Activity:
Every line of the data below should be retyped exactly.

Recorded information:
*** Block opens ***
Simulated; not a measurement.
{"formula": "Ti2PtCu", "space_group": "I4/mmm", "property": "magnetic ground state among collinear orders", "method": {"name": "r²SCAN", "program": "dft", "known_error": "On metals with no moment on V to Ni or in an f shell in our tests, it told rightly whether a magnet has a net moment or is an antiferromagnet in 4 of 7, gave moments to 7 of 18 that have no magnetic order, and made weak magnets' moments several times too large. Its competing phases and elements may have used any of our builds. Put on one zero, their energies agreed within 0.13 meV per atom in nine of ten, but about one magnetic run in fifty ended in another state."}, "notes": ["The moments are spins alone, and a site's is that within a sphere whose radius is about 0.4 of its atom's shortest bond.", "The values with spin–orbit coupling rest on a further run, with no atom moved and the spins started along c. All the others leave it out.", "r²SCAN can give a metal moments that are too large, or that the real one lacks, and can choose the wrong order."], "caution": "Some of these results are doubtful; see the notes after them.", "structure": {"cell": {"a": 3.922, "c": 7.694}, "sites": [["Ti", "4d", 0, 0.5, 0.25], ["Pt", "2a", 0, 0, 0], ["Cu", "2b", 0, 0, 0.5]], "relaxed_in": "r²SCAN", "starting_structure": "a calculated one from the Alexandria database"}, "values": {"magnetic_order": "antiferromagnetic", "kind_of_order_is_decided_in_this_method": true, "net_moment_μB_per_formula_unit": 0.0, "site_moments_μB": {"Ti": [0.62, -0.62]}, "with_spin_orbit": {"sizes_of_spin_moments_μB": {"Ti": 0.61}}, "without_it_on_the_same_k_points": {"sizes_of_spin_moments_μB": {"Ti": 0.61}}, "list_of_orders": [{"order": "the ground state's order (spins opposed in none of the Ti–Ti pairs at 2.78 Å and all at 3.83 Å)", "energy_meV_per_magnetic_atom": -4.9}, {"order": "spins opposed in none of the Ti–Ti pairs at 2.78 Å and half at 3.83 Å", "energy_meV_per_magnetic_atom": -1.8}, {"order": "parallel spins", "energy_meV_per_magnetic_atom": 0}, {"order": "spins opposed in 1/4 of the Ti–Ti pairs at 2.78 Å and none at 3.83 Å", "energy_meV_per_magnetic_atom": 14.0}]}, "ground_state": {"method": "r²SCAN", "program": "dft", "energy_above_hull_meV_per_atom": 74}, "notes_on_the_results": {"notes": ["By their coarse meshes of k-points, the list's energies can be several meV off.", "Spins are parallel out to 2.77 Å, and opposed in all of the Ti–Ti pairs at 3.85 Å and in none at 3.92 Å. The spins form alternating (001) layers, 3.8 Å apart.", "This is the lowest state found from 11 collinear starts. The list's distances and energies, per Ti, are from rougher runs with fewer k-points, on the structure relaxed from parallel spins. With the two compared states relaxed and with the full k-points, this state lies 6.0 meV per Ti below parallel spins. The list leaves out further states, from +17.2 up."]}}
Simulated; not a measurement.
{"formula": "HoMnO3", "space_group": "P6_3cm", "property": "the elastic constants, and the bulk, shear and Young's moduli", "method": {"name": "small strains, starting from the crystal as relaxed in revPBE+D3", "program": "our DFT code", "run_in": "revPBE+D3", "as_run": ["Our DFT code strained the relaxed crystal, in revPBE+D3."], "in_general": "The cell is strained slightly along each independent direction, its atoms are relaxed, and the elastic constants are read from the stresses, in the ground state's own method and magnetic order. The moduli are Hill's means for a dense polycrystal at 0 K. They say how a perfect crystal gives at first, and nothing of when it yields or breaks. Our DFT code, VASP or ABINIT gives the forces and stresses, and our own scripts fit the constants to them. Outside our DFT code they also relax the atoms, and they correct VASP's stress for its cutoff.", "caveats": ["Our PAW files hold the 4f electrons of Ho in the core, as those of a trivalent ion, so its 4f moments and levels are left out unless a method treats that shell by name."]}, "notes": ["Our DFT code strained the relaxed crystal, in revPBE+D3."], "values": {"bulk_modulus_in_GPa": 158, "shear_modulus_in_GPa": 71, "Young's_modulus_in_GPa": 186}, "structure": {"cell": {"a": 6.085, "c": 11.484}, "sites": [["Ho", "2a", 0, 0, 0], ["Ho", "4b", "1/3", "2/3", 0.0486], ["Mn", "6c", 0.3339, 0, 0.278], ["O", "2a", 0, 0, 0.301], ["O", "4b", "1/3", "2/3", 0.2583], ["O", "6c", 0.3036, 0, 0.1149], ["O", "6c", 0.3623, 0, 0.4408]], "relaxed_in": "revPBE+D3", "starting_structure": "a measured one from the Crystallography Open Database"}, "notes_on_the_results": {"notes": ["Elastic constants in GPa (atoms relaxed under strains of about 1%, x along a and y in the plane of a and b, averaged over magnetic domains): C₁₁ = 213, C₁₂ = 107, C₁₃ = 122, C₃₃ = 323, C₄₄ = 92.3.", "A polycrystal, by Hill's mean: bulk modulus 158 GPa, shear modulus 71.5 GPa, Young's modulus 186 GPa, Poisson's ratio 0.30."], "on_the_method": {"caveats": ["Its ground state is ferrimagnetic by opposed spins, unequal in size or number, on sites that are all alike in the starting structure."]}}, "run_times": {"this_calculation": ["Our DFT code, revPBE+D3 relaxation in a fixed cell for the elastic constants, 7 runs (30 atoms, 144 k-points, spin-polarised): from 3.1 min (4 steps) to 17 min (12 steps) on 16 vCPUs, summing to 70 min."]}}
*** Block closes ***
Response to the task:
Simulated; not a measurement.
{"formula": "Ti2PtCu", "space_group": "I4/mmm", "property": "magnetic ground state among collinear orders", "method": {"name": "r²SCAN", "program": "dft", "known_error": "On metals with no moment on V to Ni or in an f shell in our tests, it told rightly whether a magnet has a net moment or is an antiferromagnet in 4 of 7, gave moments to 7 of 18 that have no magnetic order, and made weak magnets' moments several times too large. Its competing phases and elements may have used any of our builds. Put on one zero, their energies agreed within 0.13 meV per atom in nine of ten, but about one magnetic run in fifty ended in another state."}, "notes": ["The moments are spins alone, and a site's is that within a sphere whose radius is about 0.4 of its atom's shortest bond.", "The values with spin–orbit coupling rest on a further run, with no atom moved and the spins started along c. All the others leave it out.", "r²SCAN can give a metal moments that are too large, or that the real one lacks, and can choose the wrong order."], "caution": "Some of these results are doubtful; see the notes after them.", "structure": {"cell": {"a": 3.922, "c": 7.694}, "sites": [["Ti", "4d", 0, 0.5, 0.25], ["Pt", "2a", 0, 0, 0], ["Cu", "2b", 0, 0, 0.5]], "relaxed_in": "r²SCAN", "starting_structure": "a calculated one from the Alexandria database"}, "values": {"magnetic_order": "antiferromagnetic", "kind_of_order_is_decided_in_this_method": true, "net_moment_μB_per_formula_unit": 0.0, "site_moments_μB": {"Ti": [0.62, -0.62]}, "with_spin_orbit": {"sizes_of_spin_moments_μB": {"Ti": 0.61}}, "without_it_on_the_same_k_points": {"sizes_of_spin_moments_μB": {"Ti": 0.61}}, "list_of_orders": [{"order": "the ground state's order (spins opposed in none of the Ti–Ti pairs at 2.78 Å and all at 3.83 Å)", "energy_meV_per_magnetic_atom": -4.9}, {"order": "spins opposed in none of the Ti–Ti pairs at 2.78 Å and half at 3.83 Å", "energy_meV_per_magnetic_atom": -1.8}, {"order": "parallel spins", "energy_meV_per_magnetic_atom": 0}, {"order": "spins opposed in 1/4 of the Ti–Ti pairs at 2.78 Å and none at 3.83 Å", "energy_meV_per_magnetic_atom": 14.0}]}, "ground_state": {"method": "r²SCAN", "program": "dft", "energy_above_hull_meV_per_atom": 74}, "notes_on_the_results": {"notes": ["By their coarse meshes of k-points, the list's energies can be several meV off.", "Spins are parallel out to 2.77 Å, and opposed in all of the Ti–Ti pairs at 3.85 Å and in none at 3.92 Å. The spins form alternating (001) layers, 3.8 Å apart.", "This is the lowest state found from 11 collinear starts. The list's distances and energies, per Ti, are from rougher runs with fewer k-points, on the structure relaxed from parallel spins. With the two compared states relaxed and with the full k-points, this state lies 6.0 meV per Ti below parallel spins. The list leaves out further states, from +17.2 up."]}}
Simulated; not a measurement.
{"formula": "HoMnO3", "space_group": "P6_3cm", "property": "the elastic constants, and the bulk, shear and Young's moduli", "method": {"name": "small strains, starting from the crystal as relaxed in revPBE+D3", "program": "our DFT code", "run_in": "revPBE+D3", "as_run": ["Our DFT code strained the relaxed crystal, in revPBE+D3."], "in_general": "The cell is strained slightly along each independent direction, its atoms are relaxed, and the elastic constants are read from the stresses, in the ground state's own method and magnetic order. The moduli are Hill's means for a dense polycrystal at 0 K. They say how a perfect crystal gives at first, and nothing of when it yields or breaks. Our DFT code, VASP or ABINIT gives the forces and stresses, and our own scripts fit the constants to them. Outside our DFT code they also relax the atoms, and they correct VASP's stress for its cutoff.", "caveats": ["Our PAW files hold the 4f electrons of Ho in the core, as those of a trivalent ion, so its 4f moments and levels are left out unless a method treats that shell by name."]}, "notes": ["Our DFT code strained the relaxed crystal, in revPBE+D3."], "values": {"bulk_modulus_in_GPa": 158, "shear_modulus_in_GPa": 71, "Young's_modulus_in_GPa": 186}, "structure": {"cell": {"a": 6.085, "c": 11.484}, "sites": [["Ho", "2a", 0, 0, 0], ["Ho", "4b", "1/3", "2/3", 0.0486], ["Mn", "6c", 0.3339, 0, 0.278], ["O", "2a", 0, 0, 0.301], ["O", "4b", "1/3", "2/3", 0.2583], ["O", "6c", 0.3036, 0, 0.1149], ["O", "6c", 0.3623, 0, 0.4408]], "relaxed_in": "revPBE+D3", "starting_structure": "a measured one from the Crystallography Open Database"}, "notes_on_the_results": {"notes": ["Elastic constants in GPa (atoms relaxed under strains of about 1%, x along a and y in the plane of a and b, averaged over magnetic domains): C₁₁ = 213, C₁₂ = 107, C₁₃ = 122, C₃₃ = 323, C₄₄ = 92.3.", "A polycrystal, by Hill's mean: bulk modulus 158 GPa, shear modulus 71.5 GPa, Young's modulus 186 GPa, Poisson's ratio 0.30."], "on_the_method": {"caveats": ["Its ground state is ferrimagnetic by opposed spins, unequal in size or number, on sites that are all alike in the starting structure."]}}, "run_times": {"this_calculation": ["Our DFT code, revPBE+D3 relaxation in a fixed cell for the elastic constants, 7 runs (30 atoms, 144 k-points, spin-polarised): from 3.1 min (4 steps) to 17 min (12 steps) on 16 vCPUs, summing to 70 min."]}}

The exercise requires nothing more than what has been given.